Paris Top 10: Museums

There are two kinds of people in this world: people who enjoy museums and people who don't.

Maybe this sounds pompous. Maybe it is. ​But if you don't see a reason for taking the time to look at works of art created dozens, scores, even hundreds of years ago, and beloved by other artists and critics and commoners for generations afterward, I don't think I can convince you to change your mind. Which is probably just as well: it means there will be ​less of a line for the rest of us!

Paris' museums are superb, so much so that it's worth planning your trip around their opening hours: there's nothing worse than paying 15 Euros for admission at 3 PM, only to learn that the doors close at 4! In most cases I wouldn't recommend more than one per day, unless they're small ones; you need time to process everything you've seen in order to benefit fully from the experience. Some of my favorites​ follow.

One of these forms just doesn't belong here . . .

One of these forms just doesn't belong here . . .

The Louvre: Perhaps the most famous museum in the world, it deserves all the notoriety it can rake in, the atrociously modern lobby notwithstanding. Stop here to see Nike on the prow of a ship, all the more regal for her headlessness; the ideal of the female form in the Venus de Milo; and Leonardo's La Giaconde.

I've seen her four times, and with each visit the security and crowds were more outrageous. The last time we visited the Louvre, I didn't even bother trying to elbow my way into the room.​

I've seen her four times, and with each visit the security and crowds were more outrageous. The last time we visited the Louvre, I didn't even bother trying to elbow my way into the room.

Then ditch the crowds and explore some of the other collections: the Dutch Masters, especially its two Vermeers; the medieval foundations of the building, visible on the basement level; and the wealth of additional Greco-Roman sculpture that spills out into several light-filled atria. You could spend a whole week here, without sleeping, and still not see everything!

Tuppence a bag!​

Tuppence a bag!​

​Afterwards, wander through the Tuilerie gardens, stopping to feed the birds (and yourself if you've been there long enough; there's a pleasant outdoor cafe about halfway through) and enter L'Orangerie, a small sun-filled outbuilding where you can stand in a room surrounded by dreamy, dwarfing Monets in murky pastel flavors.

​

Musee d'Orsay: Widely famed for its extensive collection of Impressionists, who were long banned from the artistic establishment, this former train station also houses Old Masters and architectural drawings. It's absolutely mandatory for fans of Van Gogh, Seurat and Degas; you could easily spend a whole day here.

​

Musee Cluny: This is my personal favorite. Housed in an ancient Roman bath, it is devoted to the art of the Middle Ages. It is home to the world-famous Unicorn Tapestries, beautiful stained glass, and countless illuminated manuscripts, which I think are the most fascinating pieces ever created. If it's a hot day, you'll be especially happy to visit the old frigidarium, which is buried to keep the temperature cool and consistent.
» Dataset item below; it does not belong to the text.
Simulation summary

As$_3$Ta$_5$W (space group No. 58) was studied in r2SCAN, where its ΔH$_f$ equals -0.35 eV/atom. AlGe$_2$Ni (space group No. 164) was studied in r2SCAN, where its ΔH$_f$ equals -0.31 eV/atom.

Musee Rodin: ​What I love the most about this place is its scale. You could see the whole thing, including the lovely gardens, in an hour, but you'll want to linger longer​ over each intimate piece, marveling at the softness of stone and bronze.

​

Centre Pompidou: I don't have much tolerance for modern art -- about an hour is the most I can take -- but this building is worth seeing just for its novelty: the idea was to put all the ​systems (circulation, water, heating and cooling) outside in order to leave the gallery space pristine and unencumbered. The plaza outside is also worth seeing: in the summer there are often impromptu concerts and skateboard performances, and the area is known for good shopping and restaurants.

​

Cite de la Musique was so wonderful I wrote a post about it several years ago, but this last trip introduced me to another wonderful gem: the Cinematheque Francaise, which houses hundreds of clips, props and costumes from the first films through the present day. 

​

There are others​, of course, but the last one I have to recommend is the Musee des Plans-Reliefs, an amazing find composed of immense relief maps created during the Napoleonic Era (all the better to conquer you with, mes amis.) It's only one long room, but it's worth the trip to Les Invalides even if you don't get to see the Little Man himself.

​

And sometimes you just get lucky, as we did the only time we ever got to the top of La Defense: there was an incredible exhibit at the Musee d'Informatique  that covered the history of the Macintosh computer, complete with prototypes and projections of its most famous advertisements. Rob and I were in geek heaven, but we've never been able to go back since​: high winds and technical difficulties keep preventing their elevators from ferrying tourists to the top.